It was clear no one had a pre-established mission statement off the top of their head, so we began to brainstorm on the spot. What were the elements of a strong mission statement? How could you keep it from being pure fluff? Ideas were tossed up in hopeful anticipation like the hats of graduates on commencement day - no one remembering which idea was theirs once it had hit the ground. Yet slowly a consensus began to build: "I want an epic life" became the unison chant of the crowd. People began to compose mission statements based on this idea of "epic-ness," claiming "my mission is to travel the world!" and "my mission is to go sky-diving and climb Mt. Kilimanjaro!" and the like. Meanwhile, I could see my friend Robbie sitting in the corner and boiling up with frustration.
|Great conversations around a fire on our porch|
Robbie is a kind, soft spoken, gentle man. He's the kind of friend who constantly encourages you, pats you on the back, and is always quick with a lighthearted joke. Seeing him silent and disconcerted was certainly out of character for him, so I halted the group discussion and asked him what he was thinking. His voice was throttled with just enough anger to communicate his seriousness as he said: "You're not describing an epic life, you're just talking about a wealthy one." We all fell silent - we knew Robbie was right, and we didn't know how to offer him a rebuttal. All too often, what we think is an epic narrative is nothing more than a bright flash in the flambe pan. We deceive ourselves on the definition of epic, like a naive sorority girl who screams "YOLO!" after numerous shots of cheap tequila, thinking she's taking the "you only live once" adage to heart.

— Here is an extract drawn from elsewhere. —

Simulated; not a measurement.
{"formula": "SrSeO3", "space_group": "P2_1/m", "property": "point defect", "of": {"defect": "Ba on Sr's site"}, "method": {"name": "r²SCAN supercell at one k-point, searched from several starting structures in PBEsol, corrected for its size, and set against HSE06's band edges", "program": "VASP 6.6.1, with our DFT code for the band edges and the permittivity, and pydefect 0.10.1 for the correction", "known_error": "This sort of defect wasn't checked systematically, but donors' levels deeper than 0.1 eV were 0.4 eV from measured ones on average, and anion vacancies' 0.6 eV; formation energies were 0.5 eV off for Schottky and Frenkel pairs, nearly all in halides, and a like calculation of neutral oxygen vacancies was 0.8 eV off."}, "notes": ["Charges from +2 to −2 were calculated, in a supercell of 60 atoms whose images lie 10.5 Å apart. There, at one mean-value k-point, away from Γ, VASP relaxed 17 defect structures with PBEsol, and then, with r²SCAN, the best at each charge that the defect held. A relaxation stops, often at its first step in the second functional, once it is predicted to gain under 4 meV more in the first or 8 meV in the second, and that gain is counted. One that runs out of steps may have up to 50 meV left. The size correction (after Kumagai and Oba) uses a static permittivity of 7.7 to 18.5 by axis.", "O₂ is taken as no richer than at 1000 K and 1 bar, and all else is at 0 K.", "An electron that might trap itself beside it wasn't sought. This Ba has its usual valence at a charge of 0, so at −2 the last electrons may be trapped on the host's atoms beside it. Only the nearest neighbours are listed, so longer bonds may be left out. HSE06 often makes so wide a gap too narrow, by a few tenths of an eV or, in the widest, by over 2 eV, so levels may lie further from one edge or both than is given, and one just inside the true gap may be missed. The edges' error also passes into the formation energies of charged states, and of those with a shallow or localised carrier.", "The remaining notes are on the crystal's structure and ground state.", "The gap in r²SCAN is typically 20 to 30% too narrow, by our tests."], "caution": "Some of these results are doubtful; see the notes after them.", "values": {"host_band_gap_eV": 5.15, "stable_charges": [0], "further_charges_may_be_stable": true, "transition_levels": [], "formation_energy_with_fermi_level_at_valence_band_top_eV": {"0": 0.29}, "formation_energy_with_fermi_level_in_mid_gap_eV": 0.29, "growth_for_these_energies": {"favours_the_defect": "most", "chemical_potentials_from_elements_at_0_K_eV": {"Ba": -4.92, "Sr": -4.85}, "in_equilibrium_with": ["solid BaSeO₃ from the Materials Project"]}}, "structure": {"cell": {"a": 4.469, "b": 5.476, "c": 6.55, "beta": 107.23}, "sites": [["Sr", "2e", 0.1563, 0.25, 0.2997], ["Se", "2e", 0.4326, 0.25, 0.8422], ["O", "2e", 0.8275, 0.25, 0.8899], ["O", "4f", 0.3222, 0.0103, 0.6708]], "relaxed_in": "r²SCAN", "starting_structure": "a measured one from the Crystallography Open Database"}, "ground_state": {"method": "r²SCAN", "program": "our DFT code", "energy_above_hull_meV_per_atom": 0, "magnetic_order": "none"}, "notes_on_the_results": {"notes": ["Aligned by the mean electrostatic potential, HSE06's valence-band top lies 0.60 eV below r²SCAN's, and its conduction-band bottom 0.34 eV above r²SCAN's, whose gap is 4.21 eV with the supercell's settings. Unless it is said below, a deep level stays put while those edges move, so its depth changes by that edge's shift.", "At a charge of 0, it has 9 O at 2.75 to 2.97 Å, where Sr had 9 O at 2.62 to 3.02 Å. At a charge of −2, it has 9 O at 2.76 to 2.96 Å and 1 Se at 3.36 Å, where Sr had 9 O at 2.62 to 3.02 Å. At a charge of +1 the defect has the localised hole. It is shared by two O, which close from 2.65 to 2.32 Å and hold 47% and 42% of its orbital.", "The following capture's numbers are only for information, and aren't settled, since the energy of one of its two charges isn't. At a charge of −2 the defect can capture a hole from the valence-band top, which frees 4.57 eV. The atoms then move, by 4.5 amu^½ Å in mass-weighted distance, and give 1.39 eV to phonons, so the emission peaks at 3.18 eV. Of that relaxation, 0.37 eV is the correction for the cell's size, mostly for the ions' polarisation beyond it. The motion and its forces are only those within the cell. By the forces that set off that motion, the phonons' mean energy is 46 meV, and so the Huang–Rhys factor is 30. That makes the band 0.59 eV wide at half its height in the cold, and 0.70 eV at 300 K. The two states' parabolas cross 1.8 eV up, which is the classical barrier to capture without light. Any error in HSE06's gap passes into these energies. This capture is at the level (−1/−2), 4.57 eV above the valence-band top and 0.57 eV below the conduction-band bottom. That isn't among the levels above, since the state at a charge of −1 misses being stable by 0.04 eV where it comes nearest. In that state, with one unpaired electron and 62% of the atoms' spin on two Se and two O, it has 9 O at 2.77 to 2.93 Å, where Sr had 9 O at 2.62 to 3.02 Å.", "At a charge of −2, but for the move of the conduction-band bottom to HSE06's, electrons are bound hardly more deeply than in the perfect crystal, if at all, and may lie on the host. So that charge isn't counted. A hole traps itself beside it by 0.21 eV, and in the perfect crystal by 0.60 eV, so the defect hardly binds it, and the energy and levels at a charge of +1 aren't counted. Whether a charge more negative than 0 is stable isn't known, since that turns on an energy that this method can't give.", "These numbers aren't settled, and are only for information. With the Fermi level at the valence-band top, the formation energy came out at 1.96 eV at a charge of +2, 0.08 eV at +1, 4.94 eV at −1 and 9.51 eV at −2. A localised carrier's energy is from an orbital of the distorted cell without it, and moves with its band edge from r²SCAN to HSE06. Counted from the valence-band top, the runs put the level (+1/0) at 0.21 eV and the level (0/−2) at 4.61 eV."]}, "run_times": {"this_property": ["Our DFT code, r²SCAN single point (10 atoms, 60 k-points): 7 s on 4 vCPUs (AMD EPYC).", "Our DFT code, HSE06 single point with band energies (10 atoms, 36 k-points, bands at 2 k-points): 23 s on 16 vCPUs (AMD EPYC).", "Our DFT code, r²SCAN single point with band energies (10 atoms, 144 k-points, bands at 4 k-points): 6 s on 4 vCPUs (AMD EPYC).", "Our DFT code, r²SCAN DFPT Γ-point phonons, permittivity and Born charges with their ground state (10 atoms, 60 k-points, further k-points of its own for the field's response): 18 s on 16 vCPUs (AMD EPYC).", "pydefect, finite-size charge corrections, 26 runs: 2 to 3 s each on 4 vCPUs (Intel Xeon), summing to 55 s.", "Its runs, timed or not, include those on the perfect crystal, and any on an element, but not those behind its hull of competing phases."]}}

|I still want to hike Mt. Kilimanjaro|
Most of the time when you have sparks of discontentment in your life, your friends will try to encourage you by stomping them out. My friend Joe does the opposite. Whenever I come to him with a glimmer of discontent, he throws in some kindling and stokes the flames - he wants it to become a raging fire. He sees our discontent as a good, holy thing - it is our heart's admission of living in a fallen world, an acknowledgement of how our willful separation from God has made creation run amok. If our lives have no discontentment, then we must be suffocatingly sheltered, and if our only discontentment stems from the size of our bank accounts, then we must be debilitatingly shallow. Yet when we look into the world and see the pain of others, a holy discontent will tell us "this is not right, this is not the way it's meant to be." This spark of discontentment, when stoked, can shatter the inner cavities of our hearts, calling us into epic action. After Robbie's words convicted me on how I defined epic, I realized every epic narrative, every story worth reading, every movie worth watching, and every mission worth supporting, has begun with a broken heart.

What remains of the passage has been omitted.